An audience never quite knows what it’s in for when Julian Harries and Pat Whymark are at the helm. The Common Ground Theatre Company’s The Perils of Pinocchio could have gone a number of ways but it settled on a surreal version of Carlo Collodi’s 19th century story of Pinocchio, the puppet who must undergo the rigours of adolescent humankind and become a real boy.

We first meet an Italian family of acrobats, the Flying Calzonis, musical atmosphere provided by Pat Whymark’s score and Julian Harries’ accordion. Young Pietro (Joseph Reed) is desperate to escape his doting mother (Tracy Elster) and prefers life in the fast lane to practising the finer points of the Triple Whopper. After some first rate miming from Josh Overton, Stefan Atkinson, Tracy Elster and Joseph Reed the inevitable happens: Pietro falls and is knocked unconscious.
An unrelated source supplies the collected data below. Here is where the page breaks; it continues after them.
η-diiron carbide, FM ordering by MS2 → magnetic moment 1.16 μB per atom; vs experiment: Fe2C (ε): saturation moment per atom = 1.15 μB
Fe5Co3 in C2/m, +2.4% biaxial strain in the (001) plane by DFT (PBEsol) → lattice constant a 4.973 Å, lattice constant b 8.100 Å, lattice constant c 4.541 Å, density 8.389 g/cm³, mean distance to the nearest neighbour 2.405 Å, shortest distance from Fe to its first shell of neighbours 2.403 Å
AgCuS in Cmcm, -1.5% biaxial strain in the (001) plane by DFT (PBEsol) (remark: doubtful: it relaxed to a cell whose proportions differ from the given one's by over 8%) → energy relative to the unstrained cell 3.988 meV/atom, mean in-plane stress, positive in tension -2.614 GPa
Hg3Se2Te in P63mc, on the lattice of Cd3Se2Te by mBJ → calculated band gap 0.00 eV
HfVCN in R3m by MACE-MPA-0 (machine-learned potential) → bulk modulus 245 GPa
Mo2S3Se, freestanding sheet, biaxial in-plane strain ε = +0.5% by hybrid DFT (HSE06) → calculated band gap 2.08 eV
ZrO2 in P42/nmc, at 2 GPa by GW (G₀W₀@PBE) → calculated smallest direct gap 5.618 eV; vs experiment: ZrO2 (tetragonal, P42/nmc): smallest direct gap = 5.87 eV (film, nanostructure, 5 nm layers in Al2O3 nanolaminate, Al2O3 absorption subtracted, optical transmission and reflection)
cubic perovskite NbSrO3 in #221 by PBE+U → density of states within about 0.2 eV of the Fermi level 0.250 states/eV per atom
Pd6LiNa in #12, (001)-plane biaxial strain: +1% by PET-OMat-S (machine-learned potential) → energy relative to the unstrained cell 1.120 meV/atom, mean in-plane stress, positive in tension 1.187 GPa
Ni3Cu3Sn2 in Pm by DFT (PBE) → lattice constant a 5.363 Å, lattice constant b 4.318 Å, lattice constant c 5.409 Å, density 9.147 g/cm³, mean distance to the nearest neighbour 2.579 Å, β of the conventional cell 118.9 °
gamma-GaSe in R3m, +2% biaxial strain in the (0001) plane, other dimensions held by PBE+D3(BJ) (remark: without LO-TO splitting) → highest zone-center phonon 300 cm⁻¹; vs experiment: unstrained GaSe (γ, R3m): highest zone-centre phonon = 307.4 cm⁻¹ (single crystal, 298 K, A1 mode, Raman scattering)
BiFeO3 (bismuth iron oxide) in #160, under an applied pressure of 2.5 GPa by PET-OMat-S (machine-learned potential) → volume 13.1 Å³ per atom; vs experiment: BiFeO3 (R3c) at ambient pressure: volume = 12.40 Å³/atom (10 K, diffraction)
zinc-blende mercury monoxide by PBE0 (remark: doubtful: the k-mesh, or the interpolation on it, may be too coarse) → calculated smallest direct gap 0.520 eV
NiCs2O2 in #139, fixed Rb2NiO2 cell by DFT (PBE) → largest spin moment on one atom 1.101 μB
heazlewoodite-type nickel subselenide, (0001)-plane biaxial strain: -1.5% by CHGNet 0.3.0 (machine-learned potential) → energy relative to the unstrained cell 2.563 meV/atom, mean in-plane stress, positive in tension -1.744 GPa
L12 Pt3Fe in Pm-3m by LAK (remark: not the ground state) → calculated band gap 0.00 eV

Thus far it’s all a bit tame and the audience relatively quiet, desperate not to miss any of the clever dialogue.

Then Pietro begins his dream and everything plunges into Harries-style anarchy. We enter a world of talking trees, a Blue Fairy, the scheming Fox and Cat, and some dark morality play scenes which highlight the peregrinations of Pinocchio as he blunders his way through the dilemmas of the human journey.

The astoundingly athletic Joseph Reed as spiky-haired, carrot top Pinocchio could not be bettered. He was barely off stage and provided the level of audience believability and sympathy that the mad-cap performance needs in order to make the piece work.

Tracy Elster as Serafina, the essence of Italian motherhood, is superb and even better as the Blue Fairy who offers hope to a confused Pinocchio as he does battle with Julian Harries’s evil Signor Mozzarelli (yes, you’ve got it – the Big Cheese!) and his white, fluffy Health and Safety owl, Twit Woo.